Monday, August 8, 2011

The Times They Are a-Changin'

Sure, the song says “Everybody must get stoned,” but after seeing the great Bob Dylan Saturday night at Jacob’s Pavilion at Nautica in Cleveland, the phrase running through my mind is “Everybody must get old.”
Don’t get it twisted – I love Dylan. After all, the dude is 70 and still rocking out. And he did rock Saturday night – just not as long as I remember him rocking at previous shows.
I’m guessing that was my seventh time seeing one of the greatest songwriters of the the 20th century. Maybe it was six, maybe it was eight, but you get the idea: I’m no stranger to Dylan concerts.
If you’ve seen Dylan over the last 15 years or so, you know what you’re going to get. Dylan drags his now-gravelly voice through a selection of tunes from his vast discography, reinventing them along the way. This is not a man who sings songs they way they sound on his record. Accept this, and you’re likely to enjoy them.
It helps that Dylan always has a topnotch backup band. The evolving collection of musicians always brings a nice rock crunch to his often folkie repertoire.

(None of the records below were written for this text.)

First-principles data

HSE06 run on platinum germanide Pt2Ge (I4/mmm, no. 139) finished: DOS near EF (about ±0.4 eV) = 0.231 states/eV per atom
PET-OMAD-S (machine-learned potential) run on rubidium zinc indium arsenide RbZnInAs2 (C2/m, no. 12) finished: softest optical mode frequency at q = 0 (negative if unstable) = 30.78 cm^-1
r²SCAN run on RuNi3Si4 (R3) finished: DOS near EF (about ±0.4 eV) = 0.285 states/eV per atom
r²SCAN run on intermetallic MgAu8Ga2 (C2/m, no. 12), (001)-oriented surface, slab thickness = 12.4 Å (remark: doubtful: it includes the strain energy of another functional's geometry) finished: surface energy = 0.79 J m-2
PBEsol run on CdIn4P4Se (R3m, no. 160), (11-20)-oriented surface, slab thickness = 8.4 Å finished: calculated minimum direct band gap = 1.207 eV
HISS run on intermetallic Sc3PdGa2 (P4/mmm, no. 123) finished: calculated bandgap = 0.00 eV
r²SCAN run on Np2Pt2In (P4/mbm) (remark: doubtful: it includes the strain energy of another functional's geometry) finished: heat of formation = -0.90 eV/atom
HSEsol run on In5NAs3Sb (R3m, no. 160), Si_{Sb} defect, 1/4 substitution (remark: doubtful) finished: DOS near EF (about ±0.4 eV) = 0.089 states/eV per atom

Saturday night, Bob Dylan and His Band rock and rolled through a set that began with “Rainy Day Women No. 12 & 35” (“Everybody must get stoned”) and soon gave us “Tangled Up in Blue” and “Missisippi” – one of his best songs of the last decade – before steamrolling through “Highway 61 Revisited,” “Like a Rolling Stone” and “All Along the Watchtower.”
It was all good, but it was over pretty fast. But hey, when I’m 70 I’m guessing I’ll be taking it lot easier than Dylan.
My only real complaint with the show was its strict anti-photography policy. Many artists frown on fans taking video with their smartphones, but they’re generally fine with still photography. Not Dylan. His people had the Nautica staff in crackdown mode. When I merely had my phone in my hand, I was told by one very nice gentleman that they didn’t even want people having their cell phones out. Either Dylan makes a lot of cash selling his image or this is one cat who really doesn’t like how he looks in photos.
It’s too bad. I like taking concert photos with my iPhone 4, posting a couple on social media sites and saving the rest for the memories. But, to quote The Rolling Stones, “You Can’t Always Get What You Want.”
I hope to see Dylan again, but who knows?
So no photos? Fine.
Fairly short set? Cool.
I still got one more night in the presence of an American icon and a musical genius.